I saw the slowdown of the downward momentum and all those candle's with lower shadows. Then I noticed NYSE TICK was up at prior highs and starting to push them, just as TRIN started to turn for the first time today. I found a small 2m bar that had a good small stop that I needed since my wire to my account didn't come in today. So right off the bat, I was doing something wrong.
My mistake here is that my plan calls for trading the 5m chart. So the stop should really be under the prior 5m bar, not the prior 2m bar. The market and my account and need for a small stop are totally separate things and not related to each other. Where I need the stop and where the stop according to my plan, are thoughts that should never exist together. The only stop is where it should technically be. So guess what happened to my keen analysis of the market action and slick entry? I got stopped out and the analysis proved to be correct because price followed thru to the upside for 16 points. I could have had at least 2, 4, maybe 6 of them before the first pause and base.

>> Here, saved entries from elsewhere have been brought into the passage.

Relaxed structures: IrMoO5

In IrMoO5, one Mo atom in 4 was replaced by V, Nb or Ta. All runs used one cell of 28 atoms, in which the atoms and the lattice relaxed.

IrMoO5 (Amm2), relaxed in r2SCAN:
{"group": "Amm2", "cell": {"a": 3.749, "b": 3.909, "c": 12.355}, "sites": [["Ir", "2a", 0, 0, 0.3478], ["Mo", "2a", 0, 0, 0.6477], ["O", "2a", 0, 0, 0.1827], ["O", "2a", 0, 0, 0.5045], ["O", "2a", 0, 0, 0.8151], ["O", "2b", 0.5, 0, 0.3482], ["O", "2b", 0.5, 0, 0.6539]]}

IrMoO5 (Amm2), relaxed in HSE06:
{"group": "Amm2", "cell": {"a": 3.723, "b": 3.899, "c": 12.281}, "sites": [["Ir", "2a", 0, 0, 0.1529], ["Mo", "2a", 0, 0, 0.8521], ["O", "2a", 0, 0, 0.3179], ["O", "2a", 0, 0, 0.6852], ["O", "2a", 0, 0, 0.9943], ["O", "2b", 0.5, 0, 0.1516], ["O", "2b", 0.5, 0, 0.846]]}

V substituting for Mo in IrMoO5 (Amm2), 1 in 4, relaxed in r2SCAN:
28
Lattice="-1.8908 3.7224 6.174 -1.8908 -3.7224 6.174 7.7669 0 -0.0622" pbc="T T T"
O 2.918 0 0.806
O 6.803 0 0.761
Ir 0.983 0 1.231
Ir 4.861 0 1.172
O 4.879 0 3.098
O 0.998 0 3.169
O 4.899 -1.868 4.944
V 1.01 0 4.85
Mo 4.896 0 4.867
O 4.899 1.868 4.944
O 1.009 -1.854 4.979
O 1.009 1.854 4.979
O -0.921 0 5.325
O 2.95 0 5.293
O 1.028 0 6.915
O 4.911 0 6.918
O 2.974 -1.859 7.348
Ir -0.88 0 7.343
Ir 2.943 0 7.308
O 2.974 1.859 7.348
O -0.912 -1.86 7.384
O -0.912 1.86 7.384
O -0.871 0 9.288
O 2.969 0 9.259
Mo 3.007 0 11.023
Mo -0.881 0 11.054
O -2.823 0 11.526
O 1.072 0 11.485

V substituting for Mo in IrMoO5 (Amm2), 1 in 4, relaxed in PBEsol:
28
Lattice="-1.8864 3.7186 6.1578 -1.8864 -3.7186 6.1578 7.7478 0 -0.0624" pbc="T T T"
O 2.911 0 0.803
O 6.786 0 0.757
Ir 0.982 0 1.231
Ir 4.849 0 1.173
O 4.867 0 3.083
O 0.996 0 3.153
V 1.007 0 4.842
O 4.886 -1.865 4.924
Mo 4.884 0 4.859
O 4.886 1.865 4.924
O 1.007 -1.849 4.961
O 1.007 1.849 4.961
O -0.916 0 5.316
O 2.94 0 5.284
O 1.025 0 6.897
O 4.899 0 6.901
O 2.97 -1.858 7.327
Ir -0.879 0 7.33
Ir 2.936 0 7.295
O 2.97 1.858 7.327
O -0.914 -1.858 7.362
O -0.914 1.858 7.362
O 2.962 0 9.227
O -0.871 0 9.257
Mo -0.879 0 11.031
Mo 2.999 0 10.999
O -2.816 0 11.5
O 1.068 0 11.458

V substituting for Mo in IrMoO5 (Amm2), 1 in 4, relaxed in HSE06:
28
Lattice="-1.8855 3.6958 6.1442 -1.8855 -3.6958 6.1442 7.7423 0 -0.0628" pbc="T T T"
O 2.91 0 0.796
O 6.781 0 0.753
Ir 0.978 0 1.212
Ir 4.848 0 1.158
O 4.865 0 3.096
O 0.993 0 3.167
V 1.005 0 4.819
Mo 4.881 0 4.842
O 4.883 -1.855 4.922
O 4.883 1.855 4.922
O 1.005 -1.841 4.954
O 1.005 1.841 4.954
O -0.919 0 5.294
O 2.941 0 5.261
O 1.024 0 6.883
O 4.896 0 6.881
O 2.96 -1.844 7.313
Ir -0.877 0 7.3
Ir 2.932 0 7.264
O 2.96 1.844 7.313
O -0.905 -1.844 7.352
O -0.905 1.844 7.352
O 2.957 0 9.229
O -0.868 0 9.258
Mo -0.879 0 11.004
Mo 2.995 0 10.97
O 1.068 0 11.424
O -2.817 0 11.465

Nb substituting for Mo in IrMoO5 (Amm2), 1 in 4, relaxed in r2SCAN:
28
Lattice="-1.903 3.7532 6.2341 -1.903 -3.7532 6.2341 7.8137 0 -0.0638" pbc="T T T"
O 6.843 0 0.733
O 2.938 0 0.792
Ir 0.993 0 1.175
Ir 4.888 0 1.178
O 1.009 0 3.109
O 4.906 0 3.128
Nb 1.021 0 4.918
Mo 4.924 0 4.901
O 4.921 -1.878 4.978
O 4.921 1.878 4.978
O 1.021 -1.917 5.056
O 1.021 1.917 5.056
O -0.962 0 5.41
O 3.006 0 5.391
O 4.941 0 6.98
O 1.036 0 7.065
O -0.924 -1.881 7.43
O 3.001 -1.877 7.433
Ir -0.912 0 7.444
Ir 2.987 0 7.425
O -0.924 1.881 7.43
O 3.001 1.877 7.433
O -0.894 0 9.384
O 2.992 0 9.365
Mo 3.016 0 11.135
Mo -0.894 0 11.152
O -2.836 0 11.579
O 1.067 0 11.606

Nb substituting for Mo in IrMoO5 (Amm2), 1 in 4, relaxed in PBEsol:
28
Lattice="-1.8954 3.7485 6.2174 -1.8954 -3.7485 6.2174 7.7926 0 -0.0606" pbc="T T T"
O 6.824 0 0.736
O 2.931 0 0.788
Ir 0.99 0 1.174
Ir 4.874 0 1.184
O 1.001 0 3.095
O 4.889 0 3.115
Nb 1.014 0 4.908
Mo 4.907 0 4.896
O 1.026 -1.911 5.035
O 4.913 -1.876 4.961
O 1.026 1.911 5.035
O 4.913 1.876 4.961
O -0.958 0 5.401
O 2.999 0 5.385
O 1.035 0 7.047
O 4.929 0 6.964
O -0.921 -1.878 7.408
O 2.996 -1.875 7.415
Ir -0.906 0 7.43
Ir 2.979 0 7.413
O -0.921 1.878 7.408
O 2.996 1.875 7.415
O 2.989 0 9.335
O -0.888 0 9.353
Mo -0.883 0 11.128
Mo 3.016 0 11.112
O -2.822 0 11.551
O 1.072 0 11.583

Nb substituting for Mo in IrMoO5 (Amm2), 1 in 4, relaxed in HSE06:
28
Lattice="-1.8975 3.7285 6.1986 -1.8975 -3.7285 6.1986 7.7921 0 -0.0631" pbc="T T T"
O 6.825 0 0.728
O 2.93 0 0.789
Ir 0.992 0 1.165
Ir 4.873 0 1.163
O 1.009 0 3.101
O 4.894 0 3.126
Nb 1.021 0 4.893
Mo 4.914 0 4.876
O 1.02 -1.912 5.028
O 4.908 -1.867 4.95
O 1.02 1.912 5.028
O 4.908 1.867 4.95
O -0.961 0 5.37
O 3.003 0 5.354
O 4.928 0 6.936
O 1.034 0 7.022
O -0.919 -1.87 7.389
O 2.991 -1.864 7.391
Ir -0.91 0 7.392
Ir 2.98 0 7.374
O -0.919 1.87 7.389
O 2.991 1.864 7.391
O -0.893 0 9.343
O 2.981 0 9.327
Mo -0.897 0 11.088
Mo 3.004 0 11.073
O -2.83 0 11.507
O 1.066 0 11.534

Ta substituting for Mo in IrMoO5 (Amm2), 1 in 4, relaxed in r2SCAN:
28
Lattice="-1.9034 3.7535 6.2308 -1.9034 -3.7535 6.2308 7.8137 0 -0.0643" pbc="T T T"
O 6.843 0 0.733
O 2.939 0 0.793
Ir 0.994 0 1.176
Ir 4.887 0 1.178
O 1.01 0 3.109
O 4.908 0 3.126
Ta 1.023 0 4.928
Mo 4.926 0 4.898
O 4.92 -1.876 4.975
O 4.92 1.876 4.975
O 1.021 -1.919 5.053
O 1.021 1.919 5.053
O -0.95 0 5.401
O 2.995 0 5.383
O 4.941 0 6.974
O 1.036 0 7.059
O -0.924 -1.883 7.422
O 3 -1.877 7.428
Ir -0.915 0 7.441
Ir 2.989 0 7.422
O -0.924 1.883 7.422
O 3 1.877 7.428
O -0.901 0 9.379
O 2.993 0 9.36
Mo -0.899 0 11.146
Mo 3.014 0 11.131
O -2.836 0 11.57
O 1.064 0 11.599

Ta substituting for Mo in IrMoO5 (Amm2), 1 in 4, relaxed in PBEsol:
28
Lattice="-1.8964 3.7497 6.2162 -1.8964 -3.7497 6.2162 7.7955 0 -0.0609" pbc="T T T"
O 6.827 0 0.735
O 2.932 0 0.788
Ir 0.991 0 1.172
Ir 4.875 0 1.184
O 1.004 0 3.095
O 4.891 0 3.115
Ta 1.017 0 4.919
Mo 4.91 0 4.895
O 1.026 -1.915 5.036
O 4.915 -1.875 4.961
O 1.026 1.915 5.036
O 4.915 1.875 4.961
O -0.947 0 5.395
O 2.991 0 5.38
O 1.035 0 7.046
O 4.931 0 6.961
O -0.921 -1.88 7.402
O 2.997 -1.875 7.413
Ir -0.91 0 7.429
Ir 2.983 0 7.414
O -0.921 1.88 7.402
O 2.997 1.875 7.413
O 2.993 0 9.335
O -0.893 0 9.352
Mo -0.886 0 11.127
Mo 3.016 0 11.112
O -2.823 0 11.545
O 1.07 0 11.58

Ta substituting for Mo in IrMoO5 (Amm2), 1 in 4, relaxed in HSE06:
28
Lattice="-1.8978 3.7303 6.1995 -1.8978 -3.7303 6.1995 7.795 0 -0.0626" pbc="T T T"
O 6.828 0 0.728
O 2.931 0 0.791
Ir 0.994 0 1.164
Ir 4.874 0 1.163
O 1.012 0 3.098
O 4.896 0 3.127
Ta 1.025 0 4.907
Mo 4.918 0 4.876
O 1.023 -1.918 5.032
O 4.91 -1.865 4.951
O 1.023 1.918 5.032
O 4.91 1.865 4.951
O -0.951 0 5.368
O 2.998 0 5.354
O 4.931 0 6.935
O 1.035 0 7.024
O -0.919 -1.873 7.385
O 2.993 -1.866 7.393
Ir -0.913 0 7.394
Ir 2.986 0 7.379
O -0.919 1.873 7.385
O 2.993 1.866 7.393
O -0.902 0 9.344
O 2.984 0 9.33
Mo -0.904 0 11.088
Mo 3.002 0 11.077
O -2.831 0 11.503
O 1.065 0 11.537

Other problem was that I didn't have to take this trade if the 5m stop was too much. See how there is consolidation after the up move and then a breakout of consolidation and a perfect retest of that area. In that dip there is a great trade where TRIN drops some more and NYSE TICK comes down to a support area for a charge back up, all this was perfect alignment for a trade that I could no longer afford. Huge lesson in all of this that I need to internalize now or I won't be trading for much longer.